_DOCUMENT EXCERPT_:

FIG. 1B is a perspective view of the preferred embodiment of the compressed cellulose pop-up sponge head band of the present disclosure, in an unexpanded state, in use on a wearer's head.

FIG. 1C is a perspective view of the preferred embodiment of the compressed cellulose pop-up sponge head band of the present disclosure, in an expanded state.

FIG. 1D is a perspective view of the preferred embodiment of the compressed cellulose pop-up sponge head band of the present disclosure, in an expanded state, in use on a wearer's head.

FIG. 2A is a perspective view of an alternate embodiment of a compressed cellulose pop-up sponge head band of the present disclosure, in an unexpanded state, for use under a wearer's hat or cap.

FIG. 2B is a perspective view of the alternate embodiment of the compressed cellulose pop-up sponge head band of the present disclosure, in an unexpanded state, for use under a wearer's hat or cap, and in use on a wearer's head.

FIG. 2C is a perspective view of the alternate embodiment of the compressed cellulose pop-up sponge head band of the present disclosure, in an expanded state, for use under a wearer's hat or cap.

FIG. 2D is a perspective view of the alternate embodiment of the compressed cellulose pop-up sponge head band of the present disclosure, in an expanded state, for use under a wearer's hat or cap, and in use on a wearer's head.

FIG. 3A is a perspective view of a second alternate embodiment of a compressed cellulose pop-up sponge forehead band of the present disclosure, in an unexpanded state.

FIG. 3B is a perspective view of the second alternate embodiment of the compressed cellulose pop-up sponge forehead band of the present disclosure, in an unexpanded state, in use on a wearer's forehead.

FIG. 3C is a perspective view of the second alternate embodiment of the compressed cellulose pop-up sponge forehead band of the present disclosure, in an expanded state.

_WORK TASK_: According to the document excerpt on the sponge head band, which figure shows the second alternate embodiment in an unexpanded state, in use on a wearer's forehead?

_STORED DATA_:
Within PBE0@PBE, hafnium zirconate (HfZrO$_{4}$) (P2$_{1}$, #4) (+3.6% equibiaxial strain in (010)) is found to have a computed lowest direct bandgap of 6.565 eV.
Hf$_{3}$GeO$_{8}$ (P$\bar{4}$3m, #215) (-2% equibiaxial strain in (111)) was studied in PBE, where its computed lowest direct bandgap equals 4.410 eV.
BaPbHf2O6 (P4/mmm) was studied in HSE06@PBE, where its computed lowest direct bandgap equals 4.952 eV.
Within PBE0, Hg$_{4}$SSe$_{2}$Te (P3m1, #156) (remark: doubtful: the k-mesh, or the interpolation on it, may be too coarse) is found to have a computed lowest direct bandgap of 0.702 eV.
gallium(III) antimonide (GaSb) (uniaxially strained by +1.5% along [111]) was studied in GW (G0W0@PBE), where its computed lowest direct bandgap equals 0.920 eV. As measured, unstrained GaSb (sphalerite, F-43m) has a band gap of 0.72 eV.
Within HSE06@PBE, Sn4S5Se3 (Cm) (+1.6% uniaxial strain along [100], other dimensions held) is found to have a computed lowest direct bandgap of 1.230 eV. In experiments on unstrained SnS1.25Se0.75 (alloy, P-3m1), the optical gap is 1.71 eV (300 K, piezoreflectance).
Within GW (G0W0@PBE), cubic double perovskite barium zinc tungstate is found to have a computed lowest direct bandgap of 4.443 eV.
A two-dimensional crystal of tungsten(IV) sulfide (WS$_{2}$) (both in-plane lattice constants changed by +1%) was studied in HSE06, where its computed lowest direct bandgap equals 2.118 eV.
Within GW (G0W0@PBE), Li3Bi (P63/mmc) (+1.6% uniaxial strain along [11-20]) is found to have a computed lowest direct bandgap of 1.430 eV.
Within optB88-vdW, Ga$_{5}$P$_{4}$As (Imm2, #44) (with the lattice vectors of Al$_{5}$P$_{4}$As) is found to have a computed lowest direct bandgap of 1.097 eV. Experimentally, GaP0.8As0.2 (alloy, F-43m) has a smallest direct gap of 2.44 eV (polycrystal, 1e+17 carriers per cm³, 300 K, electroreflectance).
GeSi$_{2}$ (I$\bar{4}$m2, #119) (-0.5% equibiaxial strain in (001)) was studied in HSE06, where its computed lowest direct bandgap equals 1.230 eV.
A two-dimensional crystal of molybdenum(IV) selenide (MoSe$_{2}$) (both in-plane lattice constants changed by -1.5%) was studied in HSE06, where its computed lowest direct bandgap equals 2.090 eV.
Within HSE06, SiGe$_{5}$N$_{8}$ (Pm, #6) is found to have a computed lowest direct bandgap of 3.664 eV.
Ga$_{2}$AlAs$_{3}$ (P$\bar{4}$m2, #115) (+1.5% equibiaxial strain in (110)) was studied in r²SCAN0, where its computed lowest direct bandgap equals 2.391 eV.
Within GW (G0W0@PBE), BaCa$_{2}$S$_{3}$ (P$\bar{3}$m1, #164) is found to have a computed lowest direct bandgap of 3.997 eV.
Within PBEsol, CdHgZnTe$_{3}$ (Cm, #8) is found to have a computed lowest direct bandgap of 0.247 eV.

_ANSWER AREA_: FIG. 3B